Science in the Kitchen
We know through research that when working with young children, it’s important to start with topics that they can make personal connections to. This makes learning more meaningful and aids in comprehension. Beginning in the kitchen ensures that children will be comfortable with the physical environment, as well as have a basic knowledge of the concepts that you are going to explore, and these two things will better support learning.
How Old Must a Child Be to Explore Science?
It’s never too early to begin exploring. When a very young infant places something in his or her mouth, this is a type of scientific exploration! Children begin noticing the world and asking why questions as soon as they learn to talk. Even before children begin talking, providing different experiences with textures, sounds, and images will help build up an experience base to support later learning. From walks around the block to touching a family pet, these are all types of scientific explorations.
The Benefits of Exploring Science
We want our children to develop into problem solvers—able to confidently tackle whatever situation may come their way. Critical thinking skills are helpful in all areas of life. When we encourage children to explore areas of personal interest, and ask their own questions—we’re more likely to see quality learning than when we simply provide the answers.
Why Children are “Natural-Born” Scientists
Children use inquiry everyday. They make observations, such as, “Look at this great leaf I found!” When a child is curious about a leaf and notices the pointy leaves, he is making observations. Children also plan investigations, such as, “I wonder how long it will take me to dump all the salt out of the shaker!” They collect data—touching ice is cold—and they communicate what they discover ("This dog feels so soft!"). Inquiry is a natural process for children. By providing situations that encourage our children to openly explore, we’re helping them hone their inquiry skills and build understanding.
Helping Children Explore Science
Encourage children to explore what they are interested in. What do they want to know more about? Provide opportunities for children to explore with all five of their senses. Children take in data in lots of different ways. Provide them with safe opportunities for touching, smelling, looking, and tasting.
Keep children’s experiences open-ended. By providing opportunities for kids to explore without feelings of “being wrong,” you are encouraging a love of learning.
Don’t be afraid to get dirty! Science can be messy. When a child is afraid to get dirty, they aren’t completely immersing themselves in the learning process. Be ready for a little mess, After all, even a clean-up bath can be an exploration in science!

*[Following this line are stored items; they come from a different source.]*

Relaxed structures from a DFT study of these cases:
- Mg on Ga's site with added H near the interface of amorphous HfO2 on amorphous InGa3Zn2O8
- Mg on Ga's site near the interface of amorphous HfO2 on amorphous InGa3Zn2O8

They can include metastable forms and reference structures, such as a clean host or a free molecule. Learned potentials proposed many of the starting structures, and made any amorphous part.

A periodic cell (Ga29HHf40In10MgO160Zn20), relaxed in HSE06:
261
Lattice="11 0 0 0 11 0 0 0 25.96" pbc="T T T"
O 6.261 8.403 0.004
Ga 0.852 4.853 0.165
O 0.628 1.343 0.393
Ga 1.791 9.363 0.556
O 4.497 5.753 0.725
O 4.285 10.99 0.662
O 0.481 8.09 0.839
O 10.261 5.846 0.932
O 3.426 8.463 0.902
Zn 4.757 1.892 0.991
In 9.746 2.436 1.102
O 7.7 9.97 1.294
Zn 7.284 0.853 1.698
O 1.812 5.511 1.65
O 7.169 5.849 1.7
Zn 7.061 7.965 1.769
In 9.77 9.806 1.822
O 1.029 10.371 1.945
Ga 1.395 1.288 2.142
O 6.212 2.615 2.141
Zn 5.696 4.574 2.077
Ga 4.486 9.775 2.09
O 3.143 2.025 2.186
Ga 0.497 6.768 2.254
O 8.996 7.78 2.335
O 0.58 3.022 2.399
In 3.452 6.763 2.437
O 9.336 0.855 2.47
O 8.894 3.723 2.543
Ga 8.882 5.609 2.526
Zn 2.599 3.844 2.687
O 5.203 8.075 2.847
O 5.76 0.049 2.985
O 1.71 7.842 3.134
O 4.211 4.908 3.355
O 10.582 5.788 3.536
O 3.326 10.163 3.469
Zn 7.547 2.874 3.617
Zn 4.037 1.007 3.704
Ga 1.494 9.647 3.718
Ga 0.144 4.064 3.89
O 10.277 9.63 3.963
O 1.156 0.745 4.078
O 8.177 6.036 4.29
In 10.072 0.777 4.5
In 9.018 7.952 4.474
Ga 6.729 10.649 4.471
O 1.881 4.275 4.555
Ga 5.426 7.869 4.694
O 7.071 8.881 4.671
O 8.014 0.95 4.947
O 3.467 6.896 4.872
O 10.229 2.95 5.031
O 6.598 3.563 5.09
Ga 3.447 5.05 5.142
O 3.678 1.94 5.289
Ga 7.218 5.184 5.561
O 1.588 9.291 5.57
O 5.899 6.436 5.702
O 5.865 0.23 5.986
In 1.893 1.222 6.013
Ga 2.748 8.027 6.108
Zn 5.067 2.892 6.169
O 4.558 8.693 6.316
O 9.687 7.893 6.426
O 10.782 0.301 6.55
Zn 10.987 9.295 6.67
Ga 7.447 1.098 6.771
Ga 10.43 3.369 6.803
O 4.069 4.526 6.808
Ga 4.726 10.372 7.106
O 1.034 2.607 7.306
O 10.537 5.114 7.282
O 7.949 5.171 7.278
Zn 5.633 7.239 7.385
O 3.005 10.976 7.377
O 6.321 2.315 7.58
O 9.077 2.29 7.578
Ga 9.135 6.591 7.602
O 2.028 7.446 7.693
O 8.287 10.734 7.788
Ga 9.903 0.601 8.202
Zn 0.9 5.923 8.256
O 7.36 7.619 8.263
O 5.748 10.356 8.613
In 7.7 3.588 8.714
Ga 4.202 4.663 8.734
O 0.367 9.802 8.655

Questions Adults Should Ask Children
When engaging a child in discussion, remember to ask open-ended questions, such as:
What do you see?
What If You Don’t Know the Answer?
Everyday I still get asked questions that I don’t know the answer to. First, it’s okay to make a general guess based on what you might already know. For example, a child asks you “why doesn’t this plant have any leaves?” You may not know exactly what kind of plant it is, but you might comment back, “Some plants lose leaves in the winter. I wonder if that’s what happened here?”

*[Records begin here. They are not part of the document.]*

Relaxed structures from a DFT study of an O vacancy near the interface of amorphous Al2O3 on amorphous InGaZn4O7

They can include metastable forms and reference structures, such as a clean host or a free molecule. Learned potentials proposed many of the starting structures, and made any amorphous part.

A periodic cell (Al52Ga11In11O154Zn44, charge +2), relaxed in r2SCAN:
272
Lattice="11 0 0 0 11 0 0 0 25.5228" pbc="T T T"
Al 3.635 1.339 0.028
Zn 3.682 4.422 0.011
O 5.658 3.96 0.15
Zn 0.527 1.213 0.243
O 8.518 7.671 0.152
Zn 5.06 8.697 0.345
Zn 2.263 7.049 0.44
Zn 10.47 7.908 0.43
Al 0.244 4.509 0.516
Ga 6.642 0.465 0.551
O 7.008 9.699 0.562
In 7.342 5.829 0.744
O 3.186 8.885 0.766
O 2.95 5.576 1.391
O 5.885 7.255 1.405
Zn 8.678 2.194 1.503
O 4.002 1.867 1.68
O 10.473 1.516 1.868
O 7.904 3.949 1.948
O 0.911 7.583 2.051
In 7.736 8.443 2.112
O 6.903 1.33 2.157
O 0.102 4.421 2.231
In 5.774 3.171 2.264
Zn 4.404 6.523 2.406
O 8.415 6.505 2.539
Zn 2.401 8.942 2.651
Zn 1.459 5.782 2.76
Zn 10.792 10.829 2.832
O 9.573 9.314 2.887
O 1.724 10.724 2.861
Ga 3.095 0.958 3.045
Zn 0.38 2.684 3.263
O 4.922 4.87 3.258
Zn 10.59 7.753 3.586
O 3.786 7.926 3.63
O 6.961 9.597 3.628
In 8.982 4.834 3.655
O 2.228 2.412 3.846
O 4.42 0.01 3.865
Zn 6.316 0.646 3.925
O 5.597 2.564 4.366
O 2.116 5.463 4.532
Zn 5.29 8.95 4.46
Ga 8.638 9.995 4.561
O 10.195 3.304 4.72
In 3.519 3.798 4.69
O 10.273 0.119 4.777
Zn 5.769 5.733 4.784
O 10.206 6.208 4.819
O 0.978 8.396 4.889
Zn 2.663 7.34 5.147
O 7.628 5.107 5.306
O 7.703 0.406 5.381
Zn 0.898 10.284 5.457
O 6.233 7.391 5.578
O 8.962 8.485 5.572
In 0.463 4.764 5.73
Zn 4.249 0.452 5.762
Zn 9.435 1.57 5.914
Ga 7.978 6.916 5.971
O 4.723 4.66 6.095
In 6.476 3.246 6.224
O 5.128 9.767 6.21
O 2.411 0.193 6.258
In 10.708 7.834 6.602
O 1.903 3.556 6.676
O 3.254 7.769 6.91
O 5.383 1.47 7.017
Zn 6.663 10.826 6.951
Zn 1.563 1.652 7.089
O 8.206 2.458 7.158
Zn 5.31 8.206 7.318
O 0.585 6.099 7.434
O 0.651 9.482 7.434
Zn 2.725 9.585 7.528
O 10.72 1.483 7.574
O 8.786 6.973 7.695
Zn 4.705 5.136 7.981
O 6.26 4.04 8.244
Zn 2.337 6.767 8.253
O 6.787 9.614 8.449
Zn 9.732 2.868 8.547
Ga 2.009 3.838 8.543
O 5.621 6.768 8.545
Zn 4.265 1.181 8.585
Zn 0.022 10.855 8.656
Zn 7.023 2.357 8.822
O 2.596 2.122 8.914
Zn 7.296 5.614 8.922
O 3.862 10.296 8.936
Zn 10.28 5.705 8.981
O 3.144 5.135 9.138
In 8.377 8.518 9.222
O 8.815 4.479 9.329
O 0.426 3.993 9.433
O 9.528 10.165 9.731
O 2.315 7.772 9.837
O 5.708 1.396 9.938
O 8.595 2.054 10.081
Zn 5.71 10.231 10.092
O 10.412 7.176 10.234
O 1.176 10.975 10.243
O 7.533 7.06 10.437
Zn 5.523 7.284 10.408
In 2.854 9.617 10.719
Ga 8.567 0.394 10.855
In 2.145 1.706 10.991
Ga 8.443 3.689 11.114
Ga 1.053 7.291 11.057
Zn 3.464 5.126 11.233
O 6.614 3.923 11.319
O 4.769 8.845 11.256
Ga 5.416 2.493 11.379
Zn 0.432 4.398 11.4
Zn 10.806 10.023 11.433
O 7.195 10.349 11.35
O 3.714 3.207 11.549
O 3.485 0.328 11.817
O 9.625 4.955 11.831
Zn 8.981 6.951 11.758
O 4.936 6.149 11.95
O 1.698 5.798 12.04
O 1.191 8.828 12.061
O 9.775 0.431 12.23
O 0.728 2.659 12.175
O 9.4 8.645 12.668
Zn 6.473 5.313 12.755
O 8.444 2.656 12.867
Zn 4.731 7.848 12.992
Zn 7.749 9.587 13.03
O 5.633 1.629 13.106
Ga 10.177 2.005 13.155
Al 4.121 0.549 13.417
O 8.003 6.234 13.6
Zn 0.01 8.605 13.712
Zn 9.68 5.301 13.788
O 3.003 7.544 13.883
Zn 4.271 3.295 13.998
Al 1.994 6.091 14.026
Ga 7.088 2.437 14.085
O 6.331 8.323 14.11
Zn 1.564 2.682 14.163
O 2.674 4.436 14.246
O 0.221 6.679 14.238
O 3.193 1.676 14.297
O 6.147 4.082 14.305
O 4.218 9.993 14.323
O 10.51 3.722 14.366
O 0.191 1.269 14.457
O 7.194 10.646 14.594
Al 2.851 8.937 14.94
O 1.231 9.643 14.865
Al 7.577 7.322 14.95
Al 5.775 9.773 15.237
Al 0.358 0.015 15.59
O 7.775 1.903 15.728
Al 8.128 0.201 15.947
O 9.035 7.823 15.855
Al 5.855 4.77 16.026
O 4.332 5.713 15.999
O 1.823 6.038 16.025
O 9.699 10.42 15.952
O 4.538 3.264 16.13
Al 10.705 3.756 16.087
Al 0.17 6.713 16.065
Al 2.94 4.434 16.151
O 6.855 6.357 16.225
O 1.439 3.28 16.322
O 5.276 0.175 16.547
O 10.053 5.41 16.525
O 3.177 8.428 16.592
O 6.365 8.934 16.691
O 7.337 4.142 16.96
Al 9.715 8.974 16.979
O 0.845 0.551 17.119
Al 4.761 1.798 17.073
O 0.311 8.194 17.089
O 9.799 2.832 17.218
Al 8.438 5.449 17.396
Al 3.461 6.524 17.369
Al 7.888 2.516 17.496
Al 1.527 2.027 17.604
O 7.721 0.089 17.709
Al 6.374 7.509 17.777
Al 1.908 8.672 17.824
O 3.066 4.73 17.94
O 3.22 1.582 17.962
Al 6.059 10.289 17.958
O 6.106 2.328 18.171
O 4.983 6.607 18.414
O 7.758 6.676 18.515
O 2.401 7.218 18.636
O 9.468 9.477 18.678
O 2.207 10.046 18.849
Al 10.098 3.133 19.024
O 9.142 4.644 19.003
O 8.722 1.963 19.136
O 0.96 2.931 19.052
O 5.961 8.862 19.071
Al 8.921 0.186 19.224
Al 3.309 0.365 19.246
O 5.066 0.165 19.317
Al 2.566 4.24 19.515
Al 5.719 3.106 19.68
O 6.42 4.711 19.965
Al 8.141 5.703 20.01
Al 5.169 5.951 20.039
O 3.935 3.096 20.123
O 1.146 5.314 20.059
Al 9.98 8.548 20.082
O 10.685 0.33 20.248
O 0.712 8.435 20.185
Al 2.002 7.008 20.341
Al 1.175 10.172 20.421
O 9.301 7.038 20.457
O 3.574 5.563 20.646
Al 5.023 8.659 20.56
O 7.75 10.833 20.552
O 2.456 0.427 20.804
Al 6.094 0.36 20.823
O 3.303 8.324 21.006
O 5.935 2.091 21.132
O 10.28 3.162 21.166
O 5.829 7.161 21.177
Al 0.652 4.379 21.41
O 9.546 9.26 21.649
Al 10.744 1.412 21.683
O 5.307 10.003 21.65
O 8.314 5.444 21.836
Al 4.306 2.62 21.854
O 2.222 3.764 22.055
O 1.836 6.611 22.16
Al 9.015 7.164 22.197
Al 8.374 10.474 22.22
Al 9.169 4.089 22.433
O 0.934 10.115 22.378
Al 3.295 5.329 22.524
Al 2.36 0.312 22.592
O 9.257 1.11 22.558
O 3.973 1.145 22.793
O 4.783 4.07 22.836
Al 2.972 8.04 22.777
O 1.081 1.655 22.894
O 10.773 4.837 22.902
O 6.839 0.335 23.019
O 7.647 7.895 22.964
Al 5.976 7.214 23.059
O 4.214 6.792 23.201
O 10.424 7.492 23.239
Al 10.572 9.314 23.331
O 7.782 3.359 23.392
Al 5.085 10.56 23.378
O 3.259 9.804 23.48
Al 7.949 1.593 23.626
Al 0.766 6.341 23.664
Al 1.687 3.218 23.771
Al 6.193 4.223 23.936
O 8.924 9.935 23.902
O 2.203 5.056 24.134
O 5.771 8.85 24.061
O 6.608 5.889 24.203
O 1.901 7.822 24.26
Al 7.69 8.838 24.537
O 3.077 2.767 24.773
Al 2.092 9.571 24.985
O 5.056 0.375 25.099
O 0.383 3.087 25.091
O 0.266 9.54 25.074
O 8.015 1.462 25.338
O 2.176 0.343 25.373
O 0.1 6.071 25.38

A periodic cell (Al52Ga11In11O154Zn44), relaxed in r2SCAN:
272
Lattice="11 0 0 0 11 0 0 0 25.5228" pbc="T T T"
Al 3.615 1.364 0.05
Zn 3.643 4.366 0.035
O 5.544 3.709 0.082
Zn 0.577 1.393 0.234
O 8.646 7.797 0.176
In 7.97 5.704 0.374
Zn 2.265 6.971 0.395
Zn 5.135 8.564 0.39
Ga 6.605 0.442 0.545
Al 10.604 4.596 0.471
Zn 10.579 7.949 0.495
O 6.983 9.675 0.584
O 3.243 8.85 0.757
O 3.068 5.596 1.402
O 6.113 7.13 1.371
Zn 8.638 2.171 1.572
O 3.968 1.855 1.711
O 10.49 1.53 1.872
O 0.964 7.582 2.048
In 7.766 8.346 2.129
O 6.835 1.27 2.154
O 10.968 4.453 2.212
In 5.763 3.161 2.289
O 7.836 3.764 2.32
Zn 4.588 6.473 2.34
Zn 1.461 5.681 2.608
Zn 2.451 8.878 2.632
O 8.908 6.662 2.734
Zn 10.789 10.858 2.822
O 9.568 9.374 2.927
O 1.73 10.642 3.033
Ga 3.091 0.925 3.068
Zn 0.378 2.746 3.23
O 4.92 4.839 3.326
Zn 10.515 7.659 3.506
O 3.859 7.847 3.605
In 8.992 4.802 3.707
O 6.989 9.508 3.662
O 2.204 2.39 3.845
O 4.432 10.922 3.82
Zn 6.335 0.536 3.87
O 5.429 2.458 4.442
O 2.012 5.426 4.474
Zn 5.294 8.92 4.462
Ga 8.69 9.972 4.59
In 3.493 3.8 4.678
O 10.328 0.133 4.812
O 10.257 3.326 4.768
Zn 5.771 5.748 4.84
O 0.963 8.331 4.809
Zn 2.662 7.264 5.07
O 10.006 6.242 5.182
O 7.702 0.397 5.346
O 7.584 5.009 5.318
Zn 1.056 10.283 5.258
O 6.387 7.373 5.6
Zn 4.362 0.57 5.68
In 0.443 4.791 5.796
O 8.969 8.613 5.812
Zn 9.478 1.565 5.902
Ga 8.168 6.84 5.946
O 4.685 4.666 6.109
O 2.506 0.256 6.173
In 6.484 3.236 6.184
O 5.066 9.756 6.22
In 10.812 7.902 6.582
O 1.902 3.564 6.696
O 3.305 7.706 6.832
Zn 6.682 10.776 6.906
Zn 1.565 1.643 7.017
O 5.462 1.445 7.078
O 8.233 2.443 7.137
Zn 5.408 8.14 7.255
O 0.833 9.499 7.397
Zn 2.935 9.605 7.351
O 0.646 6.152 7.486
O 10.756 1.483 7.599
O 8.752 6.873 7.776
Zn 4.716 5.109 7.988
O 6.284 4.026 8.225
Zn 2.405 6.803 8.247
O 6.787 9.596 8.429
Zn 9.726 2.859 8.53
Ga 2.015 3.834 8.55
Zn 4.261 1.175 8.575
O 5.615 6.751 8.561
Zn 0.093 10.814 8.6
Zn 7.005 2.311 8.766
O 2.613 2.124 8.934
Zn 7.329 5.618 8.852
Zn 10.278 5.724 8.95
O 3.888 10.29 8.926
O 3.161 5.118 9.159
In 8.38 8.494 9.165
O 8.83 4.465 9.341
O 0.434 3.997 9.441
O 9.556 10.136 9.68
O 5.702 1.391 9.947
O 2.387 7.721 9.886
O 8.576 2.038 10.061
Zn 5.718 10.223 10.062
O 1.187 10.965 10.236
O 10.441 7.156 10.262
O 7.539 7.074 10.444
Zn 5.539 7.289 10.408
In 2.865 9.616 10.678
Ga 8.586 0.367 10.8
In 2.141 1.704 10.988
Ga 8.435 3.682 11.086
Ga 1.082 7.274 11.066
Zn 3.471 5.133 11.21
O 6.614 3.916 11.337
O 4.78 8.855 11.26
O 7.208 10.343 11.323
Ga 5.422 2.486 11.378
Zn 0.417 4.405 11.386
Zn 10.814 10.001 11.388
O 3.728 3.214 11.608
Zn 8.99 6.956 11.741
O 3.468 0.322 11.821
O 9.61 4.943 11.841
O 4.933 6.154 11.958
O 1.7 5.783 12.066
O 1.194 8.823 12.056
O 9.788 0.42 12.184
O 0.723 2.662 12.173
Zn 6.478 5.319 12.747
O 9.388 8.644 12.678
O 8.441 2.642 12.868
Zn 4.717 7.855 12.981
Zn 7.736 9.594 13.012
O 5.625 1.62 13.114
Ga 10.168 1.986 13.124
Al 4.103 0.557 13.417
O 7.995 6.236 13.612
Zn 0.009 8.614 13.694
Zn 9.671 5.301 13.785
Zn 4.243 3.312 13.945
O 2.995 7.55 13.891
Al 1.983 6.095 14.022
Ga 7.076 2.442 14.08
O 6.319 8.333 14.11
Zn 1.538 2.694 14.166
O 0.212 6.692 14.244
O 3.171 1.687 14.292
O 6.129 4.085 14.299
O 2.657 4.444 14.26
O 4.205 10.005 14.332
O 0.164 1.268 14.447
O 10.513 3.734 14.375
O 7.189 10.65 14.593
Al 7.562 7.33 14.949
Al 2.839 8.946 14.942
O 1.22 9.653 14.86
Al 5.765 9.782 15.235
Al 0.341 0.021 15.584
O 7.754 1.912 15.73
O 9.011 7.837 15.865
Al 8.111 0.212 15.95
Al 5.837 4.777 16.017
O 4.315 5.722 16.001
O 1.812 6.051 16.033
O 9.683 10.431 15.955
O 4.521 3.274 16.125
Al 10.692 3.77 16.095
Al 0.162 6.726 16.067
Al 2.932 4.436 16.151
O 6.83 6.37 16.222
O 1.424 3.287 16.326
O 5.264 0.192 16.55
O 10.042 5.426 16.533
O 3.156 8.447 16.597
O 6.343 8.949 16.694
O 7.323 4.155 16.951
Al 9.697 8.987 16.983
O 0.832 0.563 17.108
Al 4.744 1.814 17.075
O 0.296 8.212 17.087
O 9.778 2.846 17.221
Al 8.424 5.458 17.403
Al 3.438 6.531 17.37
Al 7.868 2.531 17.497
Al 1.51 2.037 17.611
O 7.703 0.102 17.71
Al 6.354 7.521 17.777
Al 1.891 8.692 17.835
O 3.046 4.739 17.94
O 3.204 1.589 17.96
Al 6.04 10.307 17.969
O 6.086 2.349 18.172
O 4.963 6.619 18.412
O 7.736 6.683 18.515
O 2.378 7.231 18.632
O 9.446 9.495 18.676
O 2.191 10.072 18.852
O 0.931 2.938 19.049
Al 10.075 3.143 19.041
O 9.122 4.657 19.001
O 8.692 1.981 19.134
O 5.946 8.875 19.07
Al 8.898 0.205 19.235
O 5.053 0.179 19.332
Al 3.297 0.388 19.261
Al 2.557 4.269 19.528
Al 5.695 3.118 19.69
O 6.404 4.723 19.964
O 1.122 5.332 20.048
Al 8.126 5.714 20.021
Al 5.161 5.971 20.043
O 3.908 3.109 20.106
Al 9.958 8.569 20.084
O 10.65 0.356 20.243
O 0.691 8.463 20.165
Al 1.984 7.028 20.341
O 9.276 7.06 20.449
Al 1.148 10.202 20.427
O 3.559 5.58 20.63
Al 5.018 8.674 20.569
O 7.725 10.851 20.555
O 2.423 0.467 20.804
Al 6.074 0.382 20.866
O 3.29 8.35 20.984
O 5.891 2.109 21.137
O 10.257 3.177 21.161
O 5.843 7.179 21.166
Al 0.631 4.393 21.402
O 9.514 9.27 21.646
Al 10.721 1.428 21.7
O 5.281 10.014 21.662
O 8.338 5.451 21.834
Al 4.243 2.644 21.854
O 2.191 3.768 22.033
O 1.82 6.644 22.137
Al 9.017 7.177 22.2
Al 8.365 10.502 22.226
O 0.897 10.156 22.353
Al 9.148 4.09 22.478
Al 3.291 5.343 22.527
Al 2.326 0.354 22.603
O 9.227 1.133 22.558
O 3.937 1.173 22.794
O 4.731 4.078 22.819
Al 2.964 8.067 22.764
O 1.037 1.687 22.921
O 10.782 4.837 22.911
O 6.819 0.348 23.008
O 7.66 7.863 23.026
O 4.202 6.828 23.15
Al 5.971 7.203 23.076
O 10.439 7.502 23.215
O 7.732 3.343 23.361
Al 10.571 9.325 23.352
Al 5.058 10.555 23.404
O 3.228 9.844 23.473
Al 7.927 1.601 23.657
Al 0.793 6.366 23.673
Al 1.579 3.319 23.809
O 8.916 9.962 23.893
Al 6.121 4.184 23.973
O 2.246 5.093 24.083
O 5.759 8.855 24.062
O 6.517 5.854 24.157
O 1.928 7.843 24.245
Al 7.703 8.864 24.567
O 2.908 2.747 24.823
O 0.294 9.541 25.049
Al 2.118 9.573 25.017
O 5.026 0.397 25.084
O 0.227 3.205 25.078
O 8.001 1.447 25.366
O 0.237 6.119 25.404
O 2.162 0.333 25.476

A periodic cell (Al52Ga11In11O154Zn44, charge +2), relaxed in r2SCAN:
272
Lattice="11 0 0 0 11 0 0 0 25.5228" pbc="T T T"
Zn 0.36 0.974 0.014
Al 0.634 4.449 0.03
Al 3.682 1.36 0.119
O 5.626 3.704 0.136
O 8.522 7.704 0.167
O 2.301 0.326 0.284
Zn 3.689 4.181 0.301
Zn 5.208 8.802 0.458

If you have no idea—which also happens to me all the time—then tell your child that you don’t know. Even famous scientists don’t have all the answers. They constantly have to look things up. Tell your child you are excited to find out the answer together and make a plan for where you could go for more information. If it’s a strange plant you don’t recognize, maybe you could make a visit to the local nursery. If it’s a question about the stars, a quick internet search could provide the answer. The local library is filled with children’s books on every topic and is another great source. A trick I use is to look up answers in children’s books rather than adult level reading. The shorter length is easier to fit into a busy schedule, and they provide answers in language that is easier for children to understand.
Child care provider for 6 years
With the children in my care, I like to have them participate in an activity called “Sink or Float.” Basically, all you need to do is take a large bowl full of water and then take various objects and ask the children whether they think that particular object will sink or float. You can use toys, various sizes of wood, aluminum cans – just about anything. It encourages children to predict what might happen with the object. Children might predict that objects that are larger in size may not float, but they might be surprised to learn when some of them actually do float.
Cares for her grandchildren, mother of two
I like to show my children how they can create their own scented play dough. Take one pack of a flavored drink mix and mix it with 1 cup of salt. Add 1 cup of water, 3 cups of flour, and 2 teaspoons of vegetable oil. Mix for several minutes and presto, you have your own scented play dough.
The children not only feel the play dough with their hands, but they can smell the flavored drink mix which has been added. And since we made it with basic food ingredients, it’s safe if they even wanted to taste it.